Of course, I saw the problem immediately, as did Denny. We knew Randy was just irritated by the perception that he wasn't getting ample credit for his own success. In his eyes, he was thinking the media assumed that Denny and I had propped him up and made him a Pro Bowler. What Randy was trying to say was "I did all this work. Don't take what I did and give the credit to those guys." What people ultimately heard him articulate was "I can do whatever the hell I want around this place."

If Randy was more media savvy -- or actually cared about the media at all -- he could've clarified what he was trying to say. If he was a little bit older, he could've hidden his disdain for the question and diplomatically said that he wouldn't have gotten where he was without the help of others. Instead, Randy did what he usually did when he sensed a challenge. He dug in and vowed to fight it until the end.

I tried talking to him. Denny tried talking to him. The more we explained how bad the situation looked, the more he refused to take it back. Once Randy saw it as a reason to prove people wrong, I gave up. This was a huge turning point in his career, one that everybody recognized except him.

Even our owner -- the same man who'd made Randy the wealthiest receiver ever -- was aghast. "When I heard Randy's words, I was angry, hurt, sick to my stomach," Red told Sports Illustrated. "I knew he'd get tagged with it forever, because that's the way it works, and that's the way it should be. It will never go away, and Randy understands that. He's paid for it, and he'll pay for it the rest of his life."

What most people outside of the Vikings franchise didn't realize was that Red had another reason to be upset with Randy. Two weeks before that interview with Sid, shortly after a loss at Philadelphia, we had boarded our team buses to head back to Minneapolis. We usually have sponsors -- or guests of the franchise -- travel with us, and on this day, some decided to sit in seats reserved for players. I don't know if they consciously did that but Randy didn't care. He apparently cursed them out, telling them to find a different bus to ride.

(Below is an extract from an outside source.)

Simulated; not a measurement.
{"formula": "Tl2CuMnCl6", "space_group": "I4/m", "property": "band gap and magnetic moments under pressure", "method": {"name": "r²SCAN+U (U = 1.7 eV on Mn), from cells of slightly less and more volume with the shape and atoms relaxed, at 0 K", "program": "dft", "known_error": "In our tests of r²SCAN on nine mostly stiff crystals without moments, the gap's dE/d ln V was on average 1.0 eV from the measured one and its dE/dP 7 meV per GPa, though a soft crystal's error per GPa can be many times that, and those tests say nothing of a magnet's slopes."}, "notes": ["The slopes leave out spin–orbit coupling, which can change them.", "The remaining notes are on the crystal's structure and ground state.", "r²SCAN binds monovalent Cu in halides too weakly against divalent Cu and the metal, by 0.3 to 0.5 eV for each Cu atom in our tests against measurement. So it makes the real CuCl, CuBr and CuI unstable, and halides with less Cu too stable.", "r²SCAN+U can choose the wrong magnetic order, or give one to a crystal that really has none."], "caution": "The crystal's structure or ground state is in some doubt; see the notes after the results.", "structure": {"cell": {"a": 6.768, "c": 10.655}, "sites": [["Tl", "4d", 0, 0.5, 0.25], ["Cu", "2a", 0, 0, 0], ["Mn", "2b", 0, 0, 0.5], ["Cl", "4e", 0, 0, 0.2719], ["Cl", "8h", 0.1952, 0.2792, 0]], "relaxed_in": "r²SCAN+U (U = 1.7 eV on Mn)", "starting_structure": "a calculated one from the Alexandria database"}, "values": {"gap_slope_with_pressure_meV_per_GPa": -186, "gap_slope_with_log_volume_eV": 5.45, "least_direct_gap_slope_with_log_volume_eV": 3.82, "log_moment_slope_with_log_volume": 0.23, "hydrostatic_bulk_modulus_GPa": 29.3}, "ground_state": {"method": "r²SCAN+U", "program": "dft", "energy_above_hull_meV_per_atom": 11, "band_gap_eV": 0.35, "band_gap_with_spin_orbit_eV": 0.35, "magnetic_order": "ferrimagnetic"}, "notes_on_the_results": {"notes": ["With 1% less and more volume (steps of 0.01 in ln V), and the shape and atoms relaxed, in the same magnetic order, the pressure changes by +0.30 and −0.28 GPa, which is a bulk modulus of 29.3 GPa. Each 1% of volume changes a by 0.18% and c by 0.64%.", "The r²SCAN+U gap changes by −56 meV when squeezed and by +53 meV when stretched, so dE/d ln V is 5.45 eV and dE/dP is −185.9 meV per GPa.", "The least direct gap changes by −39 meV when squeezed and by +38 meV when stretched, so its dE/d ln V is 3.82 eV and its dE/dP is −130.5 meV per GPa.", "The integral of the spin density's size, which is 0.56 μB per atom, changes by −0.23% when squeezed and by +0.23% when stretched, so d ln m/d ln V is 0.23. The net moment doesn't change.", "The remaining notes are on the crystal's structure and ground state.", "The crystal's relaxation began in space group C2/m with 10 atoms in the primitive cell, and ended within 0.03 Å of the higher symmetry of space group I4/m.", "The gap depends on the magnetic order: on the k-points of the final runs in r²SCAN+U, an order with opposed spins at +2.1 meV per Mn has a gap about 0.3 eV wider than the given order's.", "The crystal has moments on Cu, which has no U, and in our tests on such compounds the gap in r²SCAN+U was typically a third of HSE06's."]}, "run_times": {"this_property": ["r²SCAN+U relaxation in a fixed cell, 9 runs (40 atoms, 48 k-points, spin-polarised): from 51 s (1 step) to 5.0 min (4 steps) on 16 vCPUs, summing to 20 min.", "r²SCAN+U single point, 3 runs (10 atoms, 210 k-points, spin-polarised): 12 to 16 s each on 16 vCPUs (AMD EPYC), summing to 40 s.", "r²SCAN+U single point with band energies, 3 runs (10 atoms, 210 k-points, bands at 99 k-points, spin-polarised): 14 to 26 s each on 16 vCPUs, summing to 56 s.", "Together these used 5.7 vCPU-hours."]}}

This time, Denny had to do damage control since I hadn't been around when the incident happened. As soon as the story leaked to the press in December, Denny was on his radio show to explain his perception of the incident. The team had fined Randy $15,000 for his behavior, but Denny also clarified that this was a two-way street. Though Randy could've been more respectful, the sponsors also shouldn't have been on the bus.

Not that it really made a difference. The public was getting a different view of Randy, one that was becoming ever harder to change. He always had an edge to him, but the longer he played in the league, the more blatantly disrespectful he became in certain situations.

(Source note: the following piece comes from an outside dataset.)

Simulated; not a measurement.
{"formula": "Ca2AlRuO6", "space_group": "P4/mmm", "property": "magnetic ground state among collinear orders", "method": {"name": "r²SCAN", "program": "dft", "known_error": "On insulators without a U in our tests, it told rightly whether a magnet has a net moment or is an antiferromagnet in 124 of 135, missed measured ordered moments by 0.4 μB on average, and gave an order to 9 of 22 that really have none. Its competing phases and elements may have used any of our builds. Put on one zero, their energies agreed within 0.13 meV per atom in nine of ten, but about one magnetic run in fifty ended in another state."}, "notes": ["The moments are spins alone, and a site's is that within a sphere whose radius is about 0.4 of its atom's shortest bond. That holds only a third to three quarters of a 4d or 5d ion's spin.", "A label such as O3 counts that element's sites, in the structure's order."], "caution": "Some of these results are doubtful; see the notes after them.", "structure": {"cell": {"a": 5.359, "c": 3.788}, "sites": [["Ca", "2e", 0, 0.5, 0.5], ["Al", "1a", 0, 0, 0], ["Ru", "1c", 0.5, 0.5, 0], ["O", "1b", 0, 0, 0.5], ["O", "1d", 0.5, 0.5, 0.5], ["O", "4j", 0.2479, 0.2479, 0]], "relaxed_in": "r²SCAN", "starting_structure": "a calculated one from the Alexandria database"}, "values": {"magnetic_order": "antiferromagnetic", "kind_of_order_is_decided_in_this_method": true, "net_moment_μB_per_formula_unit": 0.0, "site_moments_μB": {"Ru": [1.35, -1.35], "O3": [0.13, -0.13]}, "list_of_orders": [{"order": "the ground state's order (spins opposed in all of the Ru–Ru pairs at 3.82 Å and all at 5.35 Å)", "energy_meV_per_magnetic_atom": -158}, {"order": "spins opposed in all of the Ru–Ru pairs at 3.82 Å and half at 5.35 Å", "energy_meV_per_magnetic_atom": -135}, {"order": "spins opposed in all of the Ru–Ru pairs at 3.82 Å and none at 5.35 Å", "energy_meV_per_magnetic_atom": -108}, {"order": "spins opposed in none of the Ru–Ru pairs at 3.82 Å and all at 5.35 Å", "energy_meV_per_magnetic_atom": -46}, {"order": "parallel spins", "energy_meV_per_magnetic_atom": 0}]}, "ground_state": {"method": "r²SCAN", "program": "dft", "energy_above_hull_meV_per_atom": 60}, "notes_on_the_results": {"notes": ["By their coarse meshes of k-points, the list's energies can be several meV off.", "Spins are opposed in all of the Ru–Ru pairs at 3.79 Å and in all at 5.36 Å. The spins form alternating (111) layers, 2.7 Å apart. The pairs that O bridges at over 140° are Ru–O–Ru at 3.79 Å (180°), all opposed.", "This is the lowest state found from seven collinear starts. The list's distances and energies, per Ru, are from rougher runs with fewer k-points, on the structure relaxed from parallel spins. With the two compared states relaxed and with the full k-points, this state lies 167 meV per Ru below parallel spins. The list leaves out further states, from −27 up.", "Without a U, the gap in r²SCAN of a compound with moments on an open d shell can be several times too narrow.", "The ground state leaves out spin–orbit coupling, which is strong on Ru, and can change or remove the moments, and with them the order and any gap."]}}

In some cases, like the Rams game, it had more to do with him being in a foul mood at a lousy time. It other cases, it was simple defiance that caused him so much trouble. "I always thought the effort thing with Randy was overblown, but he does have some real issues with authority," Brian Billick said. "It's not that he's a bad guy. I think it's more that he's misunderstood. He's always been the best whenever he's stepped onto a field or a court. That's going to give you a unique perspective on life."

"Randy didn't do himself any favors," said Matt Birk. "That's what always upset me. I knew he was a better guy than what he was showing. We loved having him on the team, but the public would kill him. I felt bad about that, but he made it clear that he didn't care what people thought. That's admirable but it also can be a detriment."

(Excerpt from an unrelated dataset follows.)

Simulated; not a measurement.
{"formula": "Mg17RhAl11", "space_group": "Cm", "property": "plasma frequency and Fermi velocity", "method": {"name": "r²SCAN", "program": "The DFT code and BoltzTraP2 26.3.1", "known_error": "In our tests on 28 metals, its plasma frequencies missed the measured ones by 13% in the median and were mostly too high, most of all in the magnets Fe and FeSn, at 1.7 and 2.6 times the measured."}, "notes": ["BoltzTraP2 interpolated the bands from 2211 irreducible k-points. The sums over the Fermi surface are at 300 K, without spin–orbit coupling. The plasma frequency is Drude's, unscreened. All electrons are taken to have one mean free path λ, which isn't calculated. Correlations that make electrons heavier are left out."], "structure": {"cell": {"a": 10.398, "b": 14.766, "c": 8.893, "beta": 125.02}, "sites": [["Mg", "2a", 0, 0, 0], ["Mg", "2a", -0.0016, 0, 0.6357], ["Mg", "2a", 0.3198, 0, 0.7055], ["Mg", "2a", 0.3534, 0, 0.3413], ["Mg", "2a", 0.616, 0, 0.2783], ["Mg", "4b", 0.0181, 0.3019, 0.3106], ["Mg", "4b", 0.0475, 0.3605, 0.9969], ["Mg", "4b", 0.2027, 0.2003, 0.6807], ["Mg", "4b", 0.3315, 0.3328, 0.0036], ["Mg", "4b", 0.342, 0.3448, 0.3837], ["Mg", "4b", 0.4427, 0.1578, 0.595], ["Rh", "2a", 0.8277, 0, 0.1818], ["Al", "2a", 0.6454, 0, 0.8382], ["Al", "4b", -0.002, 0.1819, 0.8084], ["Al", "4b", 0.0858, 0.0903, 0.3568], ["Al", "4b", 0.1869, 0.1826, 0.1841], ["Al", "4b", 0.2256, 0.4086, 0.6301], ["Al", "4b", 0.276, 0.0897, 0.9917]], "relaxed_in": "r²SCAN", "starting_structure": "a calculated one from the Materials Project"}, "values": {"plasma_frequency_eV": 3.45, "rms_fermi_velocity_1e5_m_per_s": 5.1, "resistivity_times_mean_free_path_1e-16_ohm_m2": 22.7, "lowest_plasma_frequency_eV": 3.35, "highest_plasma_frequency_eV": 3.59, "resistivity_times_mean_free_path_along_best_axis_1e-16_ohm_m2": 21.0, "resistivity_times_mean_free_path_along_worst_axis_1e-16_ohm_m2": 24.0}, "ground_state": {"method": "r²SCAN", "program": "dft", "energy_above_hull_meV_per_atom": 20, "magnetic_order": "none"}, "notes_on_the_results": {"notes": ["The plasma frequency is 3.59 eV normal to the bc plane, 3.40 along b and 3.35 along c, with a root mean square of 3.45. On their own k-mesh, these sums have 0.34 states per eV and atom at the Fermi level.", "The resistivity times λ is 21.0 × 10⁻¹⁶ Ω m² at 3° from the normal to the bc plane, 23.5 along b and 24.0 at 3° from c, with a harmonic mean of 22.7."]}, "run_times": {"this_property": ["r²SCAN single point with band energies, 10 runs (29 atoms, 90 k-points): from 21 s (bands at 48 k-points) to 3.9 min (bands at 1,105 k-points) on 16 vCPUs (AMD EPYC), summing to 21 min.", "BoltzTraP2, band interpolation and Boltzmann transport, 5 runs (29 atoms): from 5 s (11 bands, 48 irreducible k-points) to 33 s (12 bands, 2,211 irreducible k-points) on 4 vCPUs (AMD EPYC), summing to 62 s.", "Together these used 5.7 vCPU-hours."]}}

It's unlikely that many people outside of Minnesota gave Randy the benefit of the doubt after his comments to Sid. The situation with the sponsors only added to his growing reputation. What was obvious was that Randy had reached a point of no return. Great stats or not, he would be a bad boy for life. The only question -- in the eyes of many critics -- was who was apt to become the bigger headache: Randy Moss or Terrell Owens?